Apply Rope Write KV#

void trt_edgellm::kernel::launchApplyRopeWriteKVPackedQKV( rt::Tensor const &cosSinCache, rt::Tensor &qkv, rt::Tensor &kvCache, cudaStream_t stream )#

Launch kernel to handle case where KVCache is empty. We will instantiate the KVCache and overwrite the QKV tensor directly.

Parameters:

cosSinCache – [in] FP32 type tensor with layout of [cosSinCacheBatchSize, cosSinCacheSeqLen, rotaryDim]
qkv – [inout] FP16 type tensor with layout of [batchSize, runtimeSeqLen, Hq + Hk + Hv, headDim], the tensor will perform inplace update.
kvCache – [out] FP16 type tensor with layout of [batchSize, 2, Hkv, kvCacheCapacity, headDim], write KVCache from the start positions.
stream – [in] CUDA stream to launch the kernel

void trt_edgellm::kernel::launchApplyRopeWriteKVContinuousQAndKVCache( rt::Tensor const &cosSinCache, rt::Tensor const &kvCacheEndLens, rt::Tensor &qkv, rt::Tensor &kvCache, rt::Tensor &qOut, cudaStream_t stream )#

Launch the kernel to handle case where KVCache is not empty.
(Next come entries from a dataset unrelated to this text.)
Relaxed structures from a DFT study of these cases:
- Al on Ga's site with added H near the interface of amorphous Al2O3 on amorphous InGaZnO4
- Al on Ga's site near the interface of amorphous Al2O3 on amorphous InGaZnO4

They can include metastable forms and reference structures, such as a clean host or a free molecule. Learned potentials proposed many of the starting structures, and made any amorphous part.

A periodic cell (Al53Ga19HIn20O158Zn20, charge +1), relaxed in r2SCAN:
271
Lattice="11 0 0 0 11 0 0 0 25.6374" pbc="T T T"
O 7.593 9.469 0.228
Ga 8.284 3.725 0.335
O 0.291 9.905 0.254
In 2.584 3.916 0.495
O 5.703 7.159 0.633
Zn 6.938 0.235 0.667
Zn 3.588 0.502 0.677
Ga 5.704 5.277 1.08
O 8.982 5.296 1.095
In 3.582 7.483 1.091
O 1.397 7.7 1.144
In 9.424 9.077 1.088
O 5.903 3.203 1.17
In 10.963 6.117 1.179
O 3.849 5.354 1.322
O 3.119 2.172 1.625
O 9.063 2.621 1.622
O 3.362 9.768 1.576
Zn 10.965 2.864 1.65
O 0.421 0.95 1.764
Zn 1.489 9.626 1.848
O 0.933 4.426 2.178
O 5.786 0.264 2.289
O 9.663 7.505 2.539
O 8.821 10.553 2.539
Ga 5.804 2.077 2.562
O 6.407 5.532 2.866
Zn 8.46 5.771 2.955
Ga 10.399 0.282 3.134
O 4.345 7.675 3.089
Ga 2.869 1.987 3.418
Zn 8.848 2.808 3.535
O 0.422 9.69 3.495
In 4.332 9.862 3.452
O 1.081 6.667 3.686
O 7.145 2.012 3.846
O 4.614 2.656 3.884
Zn 5.001 4.67 3.976
Ga 1.343 4.822 3.966
Ga 10.771 7.934 3.964
O 2.946 0.32 4.133
Zn 2.9 7.081 4.245
In 7.47 10.898 4.25
O 9.332 4.499 4.254
In 6.078 7.312 4.298
O 1.659 2.952 4.356
O 6.082 9.387 4.446
O 10.089 1.426 4.537
O 3.211 5.15 4.564
O 7.966 6.879 5.009
Zn 1.635 10.158 5.003
O 2.986 8.799 5.103
Ga 5.748 2.369 5.491
O 6.176 4.186 5.534
Zn 0.107 2.853 5.633
O 8.833 10.069 5.625
O 10.707 8.062 5.762
O 0.824 4.822 5.872
In 8.271 4.961 5.96
O 6.694 0.917 6.06
O 5.088 6.763 6.107
In 2.781 3.97 6.34
O 4.147 2.255 6.554
In 8.732 8.202 6.631
In 9.814 0.478 6.744
Zn 0.293 6.448 6.72
O 0.887 10.691 6.715
In 3.89 8.229 6.891
Zn 2.736 0.845 7.053
O 9.719 2.58 7.077
O 1.495 2.462 7.158
Zn 5.618 5.291 7.336
O 4.199 10.334 7.307
O 9.405 6.226 7.378
O 1.779 7.564 7.57
O 7.004 8.785 7.714
O 7.415 4.391 7.8
Ga 0.816 9.164 7.792
In 6.387 10.816 7.773
O 3.962 4.426 8.032
O 8.426 0.382 8.401
O 10.111 8.877 8.44
In 8.051 2.535 8.527
Ga 4.351 2.633 8.502
O 6.017 1.832 8.712
In 0.241 3.043 8.755
Zn 8.516 5.511 9.019
O 4.159 8.207 8.999
O 3.304 1.099 9.08
O 5.897 6.008 9.247
Ga 3.828 10.111 9.171
O 1.92 9.695 9.267
O 10.913 1.068 9.398
In 6.275 8.04 9.487
O 9.464 3.852 9.63
Zn 2.214 7.546 9.562
O 5.616 10.22 9.912
Zn 1.606 0.477 9.996
O 1.667 3.9 9.995
Ga 9.936 7.933 10.042
O 8.245 7.085 10.213
Ga 4.645 5.247 10.331
In 9.335 0.214 10.42
O 4.526 3.347 10.415
O 0.425 6.927 10.363
Zn 5.963 1.704 10.688
O 7.918 1.784 10.666
O 3.155 6.352 10.775
Ga 2.809 2.993 11.176
O 9.664 9.347 11.253
O 2.152 1.351 11.617
In 1.199 5.353 11.587
In 9.177 3.084 11.674
O 3.292 9.27 11.676
Zn 4.982 10.282 11.886
O 5.396 5.94 12.003
Zn 7.464 6.404 12.026
Ga 4.173 7.47 12.028
O 0.007 3.65 12.275
O 10.077 1.012 12.413
O 5.29 1.089 12.355
O 5.744 8.538 12.381
O 8.09 4.66 12.452
O 2.802 4.181 12.556
Ga 0.867 1.238 12.906
Ga 9.737 8.931 13.057
Ga 2.252 9.14 13.228
O 8.166 7.878 13.302
O 0.497 8.307 13.343
Zn 4.366 4.775 13.42
O 3.117 7.375 13.504
O 0.558 5.629 13.609
Ga 6.008 1.878 13.827
O 7.85 2.173 13.811
O 1.505 10.76 13.837
Al 6.625 8.508 13.935
O 5.871 3.723 13.983
Al 0.045 4.009 14.067
Al 7.711 4.071 14.078
O 0.691 2.334 14.353
O 9.485 10.026 14.504
O 6.255 10.205 14.539
Al 0.631 7.028 14.58
H 5.279 10.146 14.552
In 9.405 1.135 14.78
O 9.411 3.895 14.833
O 7.396 5.596 15.056
O 3.145 9.29 15.056
O 4.087 5.718 15.283
Al 3.57 7.531 15.312
O 5.709 7.648 15.271
O 5.381 1.481 15.545
O 10.167 7.328 15.505
Al 1.923 10.459 15.589
O 3.019 3.404 15.741
O 1.915 6.8 15.733
Al 5.764 5.769 15.85
O 0.652 4.264 15.971
Al 2.409 5.064 16.032
Al 8.643 6.543 15.971
Al 9.776 9.065 15.987
Al 1.351 2.509 16.07
O 8.06 0.331 16.324
O 2.207 1.003 16.29
O 8.145 8.292 16.318
O 0.431 9.712 16.338
Al 6.284 0.172 16.355
Al 4.55 2.84 16.42
O 10.49 1.926 16.554
Al 9.818 3.676 16.653
O 5.699 4.171 16.779
Al 6.499 8.224 16.982
O 5.492 9.731 16.971
O 8.111 2.971 17.151
O 8.966 5.273 17.177
O 3.887 7.636 17.288
O 6.628 6.403 17.396
Al 7.271 4.457 17.574
O 2.699 10.178 17.701
Al 8.081 1.356 17.768
O 2.479 5.2 17.81
O 4.177 2.051 17.932
Al 4.101 9.254 17.907
O 1.515 2.613 18.044
Al 2.599 1.073 18.139
Al 0.944 9.62 18.06
O 6.442 0.842 18.202
Al 2.662 6.854 18.34
O 10.326 3.586 18.496
O 1.35 7.988 18.556
O 10.172 9.15 18.585
Al 10.895 1.851 18.669
Al 1.156 4.321 18.681
O 0.847 0.241 18.828
O 6.769 8.467 18.756
O 9.316 0.939 18.907
O 0.152 5.793 18.943
Al 9.475 5.092 19.232
Al 7.217 6.761 19.19
O 7.486 4.776 19.313
Al 10.688 7.489 19.308
Al 5.138 1.557 19.363
O 8.952 6.864 19.383
O 4.518 9.258 19.678
Al 9.463 10.35 19.68
O 3.357 0.875 19.853
O 3.418 6.706 19.947
Al 6.342 9.76 19.931
O 6.013 2.797 20.418
O 1.887 4.223 20.357
O 5.929 6.369 20.36
O 0.46 1.938 20.457
O 7.971 10.132 20.497
Al 0.953 0.212 20.726
O 5.666 0.332 20.661
Al 6.153 4.607 20.791
Al 4.787 7.688 20.792
O 2.043 9.76 20.845
Al 3.721 10.467 20.899
O 9.779 4.714 20.952
O 0.1 7.506 21.036
Al 2.936 5.451 21.082
O 10.416 10.406 21.116
Al 1.306 2.996 21.509
O 6.196 8.733 21.492
O 4.381 4.556 21.628
Al 6.627 1.644 21.776
Al 0.048 5.794 21.826
Al 1.654 8.175 21.8
O 3.583 8.221 22.036
O 8.288 2.327 22.247
O 1.812 6.268 22.168
Al 7.616 9.59 22.158
O 7.199 4.844 22.294
Al 8.886 4.191 22.4
O 1.021 0.477 22.534
O 2.707 2.454 22.51
O 0.432 3.97 22.655
O 3.913 10.948 22.682
O 6.951 0.079 22.937
Al 4.164 3.358 22.915
Al 10.622 10.252 22.899
O 9.073 9.072 23.014
O 5.629 2.381 23.087
O 9.781 5.936 23.104
Al 2.5 0.843 23.299
O 0.779 8.87 23.298
O 5.036 6.426 23.553
Al 6.589 5.749 23.706
Al 4.146 7.885 23.656
Al 5.353 10.812 23.724
Al 9.284 7.455 23.79
Al 8.749 1.744 23.878
O 10.021 0.531 24.196
O 9.326 3.534 24.218
O 7.579 7.163 24.192
O 5.363 9.112 24.251
Al 0.112 3.925 24.352
O 4.089 3.466 24.681
O 2.831 8.018 24.779
O 2.179 0.51 24.958
Al 5.737 2.631 25.002
Al 1.051 8.382 25.033
O 6.701 4.591 25.084
O 5.203 0.803 25.193
O 7.515 1.926 25.159
O 1.013 5.14 25.224
O 10.274 7.656 25.249
Al 6.567 8.217 25.212
O 0.605 2.562 25.359
Al 0.476 0.73 25.522

A periodic cell (Al53Ga19HIn20O158Zn20, charge +1), relaxed in r2SCAN:
271
Lattice="11 0 0 0 11 0 0 0 25.6374" pbc="T T T"
O 7.588 9.49 0.222
O 0.291 9.923 0.238
Ga 8.309 3.761 0.318
In 2.58 3.96 0.499
O 5.711 7.18 0.645
Zn 6.973 0.265 0.704
Zn 3.563 0.551 0.696
Ga 5.7 5.301 1.084
O 8.974 5.342 1.088
In 3.588 7.519 1.085
O 1.404 7.728 1.14
In 9.424 9.099 1.054
O 5.861 3.244 1.178
In 10.957 6.154 1.181
O 3.846 5.391 1.328
O 3.088 2.216 1.644
O 9.096 2.675 1.614
Zn 10.998 2.901 1.646
O 3.347 9.819 1.598
O 0.415 0.977 1.744
Zn 1.47 9.65 1.849
O 0.935 4.482 2.181
O 5.82 0.298 2.353
O 8.78 10.623 2.448
O 9.63 7.556 2.539
Ga 5.79 2.13 2.574
O 6.397 5.57 2.871
Zn 8.443 5.825 2.943
Ga 10.354 0.321 3.079
O 4.301 7.707 3.092
Ga 2.834 2.042 3.438
Zn 8.843 2.898 3.51
O 0.378 9.739 3.488
In 4.27 9.892 3.494
O 1.027 6.73 3.703
O 7.154 2.106 3.821
O 4.585 2.705 3.884
Zn 4.97 4.717 3.968
Ga 1.325 4.888 3.972
Ga 10.712 7.996 3.983
In 7.366 10.935 4.128
O 2.902 0.377 4.16
Zn 2.852 7.137 4.247
O 9.34 4.574 4.258
In 6.033 7.336 4.297
O 1.621 3.021 4.362
O 10.092 1.482 4.48
O 6.018 9.4 4.471
O 3.189 5.211 4.567
O 7.924 6.927 5.023
Zn 1.584 10.209 5.013
O 2.936 8.848 5.111
Ga 5.698 2.442 5.493
O 6.15 4.251 5.53
O 8.75 10.074 5.48
Zn 0.097 2.974 5.647
O 10.647 8.15 5.786
O 6.563 0.909 5.93
O 0.824 4.921 5.89
In 8.257 5.013 5.959
O 5.057 6.839 6.129
In 2.765 4.07 6.378
In 9.749 0.565 6.475
O 4.11 2.348 6.566
In 8.652 8.265 6.617
Zn 0.259 6.538 6.732
O 0.809 10.769 6.708
In 3.849 8.294 6.913
O 9.693 2.646 7.016
Zn 2.693 0.949 7.051
O 1.46 2.546 7.16
O 4.125 10.41 7.276
Zn 5.623 5.389 7.359
O 9.382 6.316 7.396
O 1.727 7.678 7.588
In 6.308 10.849 7.66
O 7.403 4.444 7.787
O 7.014 8.857 7.832
Ga 0.775 9.283 7.835
O 3.967 4.521 8.04
O 8.393 0.431 8.127
In 8.056 2.567 8.488
Ga 4.36 2.714 8.519
O 6.037 1.89 8.606
O 10.076 9.036 8.566
In 0.214 3.054 8.783
Zn 8.512 5.516 9.021
O 4.157 8.338 9.022
O 3.264 1.187 9.078
Ga 3.806 10.238 9.16
O 5.901 6.1 9.264
O 1.903 9.771 9.301
O 10.887 1.129 9.528
O 9.409 3.812 9.638
Zn 2.223 7.61 9.558
In 6.248 8.133 9.633
O 5.571 10.445 9.877
O 1.699 3.851 9.989
In 9.299 10.931 9.964
Zn 1.584 0.524 10.073
Ga 9.962 7.886 10.077
O 8.288 7.062 10.219
Ga 4.657 5.259 10.306
O 0.46 6.903 10.334
O 4.543 3.383 10.368
Zn 6.046 1.391 10.533
O 8.009 1.517 10.574
O 3.168 6.378 10.72
Ga 2.882 2.957 11.182
O 9.743 9.366 11.237
In 1.214 5.29 11.535
O 2.179 1.342 11.681
In 9.163 2.832 11.699
O 3.318 9.292 11.774
Zn 7.516 6.255 11.944
O 5.835 8.506 11.885
O 5.401 5.928 12.01
Ga 4.156 7.46 11.969
Zn 4.92 10.357 12.046
O 5.19 1.224 12.236
O 10.953 3.613 12.201
O 8.081 4.512 12.405
O 2.854 4.204 12.508
O 10.107 1.039 12.744
Ga 0.929 1.244 13.018
Ga 9.77 8.933 13.027
O 8.219 7.827 13.136
O 0.512 8.264 13.348
Ga 2.243 9.119 13.277
Zn 4.382 4.827 13.419
O 3.107 7.297 13.455
Al 6.678 8.584 13.481
O 0.572 5.559 13.551
Ga 5.946 1.953 13.701
O 7.795 2.159 13.803
O 1.526 10.737 13.917
Al 0.038 3.955 13.975
O 6.389 10.213 14.028
O 5.855 3.76 14.063
Al 7.716 4.046 14.067
O 0.999 2.509 14.312
Al 0.657 6.934 14.526
O 9.532 9.909 14.544
In 9.333 1.024 14.771
O 9.433 3.862 14.828
O 5.635 7.789 14.804
O 7.384 5.614 15.035
O 3.125 9.197 15.065
O 4.178 5.72 15.339
Al 3.521 7.442 15.255
H 5.429 8.621 15.279
O 5.369 1.397 15.422
O 10.214 7.173 15.486
Al 6.283 10.898 15.638
O 1.924 6.7 15.692
Al 1.98 10.415 15.651
O 3.107 3.39 15.821
Al 5.821 5.662 15.953
Al 8.668 6.443 15.983
Al 9.922 8.924 15.953
Al 1.417 2.494 16.063
O 0.679 4.234 16.113
Al 2.437 5.011 16.091
O 7.897 0.206 16.26
O 2.27 0.982 16.303
O 10.546 1.853 16.425
Al 4.624 2.733 16.419
O 8.314 8.219 16.372
O 0.505 9.62 16.381
Al 9.866 3.563 16.636
O 5.628 9.612 16.736
O 5.774 4.096 16.859
O 8.101 2.707 17.225
O 8.875 5.107 17.166
O 3.908 7.639 17.226
Al 6.822 8.358 17.193
O 6.571 6.577 17.363
Al 7.334 4.173 17.674
O 2.776 10.143 17.676
Al 7.937 1.068 17.8
Al 4.217 9.252 17.822
O 4.313 1.922 17.939
O 2.557 5.193 17.853
O 1.551 2.564 18.058
Al 1.003 9.564 18.11
Al 2.65 1.031 18.15
Al 2.76 6.854 18.345
O 10.312 3.489 18.485
O 6.492 0.475 18.648
Al 1.187 4.287 18.632
O 1.402 7.923 18.567
O 10.233 9.084 18.647
Al 10.908 1.774 18.667
O 0.919 0.203 18.826
O 9.361 0.777 18.782
O 0.146 5.725 18.866
O 6.967 8.552 18.893
Al 9.507 5.022 19.23
Al 7.249 6.735 19.205
O 7.466 4.745 19.327
O 8.984 6.787 19.331
Al 10.73 7.419 19.291
Al 5.126 1.49 19.484
O 4.618 9.303 19.606
Al 9.489 10.28 19.721
O 3.359 0.854 19.893
Al 6.417 9.99 19.899
O 3.498 6.73 19.951
O 1.893 4.24 20.346
O 6.022 2.784 20.447
O 5.978 6.387 20.379
O 0.468 1.911 20.455
O 8.016 10.285 20.623
Al 1.006 0.193 20.73
Al 6.149 4.605 20.814
Al 4.877 7.758 20.774
O 2.082 9.737 20.836
O 5.571 0.349 20.904
O 9.799 4.685 20.956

We will write to a dedicated Q tensor and KVCache.

Note

We won’t overwrite QKV tensor in this case but we use Tensor& signature to reduce duplicate code.

Parameters:

cosSinCache – [in] FP32 type tensor with layout of [cosSinCacheBatchSize, cosSinCacheSeqLen, rotaryDim]
kvCacheEndLens – [in] INT32 type tensor with layout of [batchSize], the end position of KVCache after writing.
qkv – [in] FP16 type tensor with layout of [batchSize, runtimeSeqLen, Hq + Hk + Hv, headDim]
kvCache – [out] FP16 type tensor with layout of [batchSize, 2, Hkv, kvCacheCapacity, headDim], write KVCache from the end position.
qOut – [out] FP16 type tensor with layout of [batchSize, runtimeSeqLen, Hq, headDim], the output Q tensor.
stream – [in] CUDA stream to launch the kernel

void trt_edgellm::kernel::launchApplyRopeWriteKVTreeDecoding( rt::Tensor const &cosSinCache, rt::Tensor const &kvCacheEndLens, rt::Tensor const &tokenPosIds, rt::Tensor &qkv, rt::Tensor &kvCache, rt::Tensor &qOut, cudaStream_t stream )#

Launch the kernel when we are performing tree attention for speculative decoding.

Note

We won’t overwrite QKV tensor in this case but we use Tensor& signature to reduce duplicate code.

Parameters:

cosSinCache – [in] FP32 type tensor with layout of [cosSinCacheBatchSize, cosSinCacheSeqLen, rotaryDim]
kvCacheEndLens – [in] INT32 type tensor with layout of [batchSize], the end position of KVCache after writing.
tokenPosIds – [in] INT32 type tensor with layout of [batchSize, runtimeSeqLen], the position of token within sequence.
qkv – [in] FP16 type tensor with layout of [batchSize, runtimeSeqLen, Hq + Hk + Hv, headDim]
kvCache – [out] FP16 type tensor with layout of [batchSize, 2, Hkv, kvCacheCapacity, headDim], write KVCache from the end position.
qOut – [out] FP16 type tensor with layout of [batchSize, runtimeSeqLen, Hq, headDim], the output Q tensor.
stream – [in] CUDA stream to launch the kernel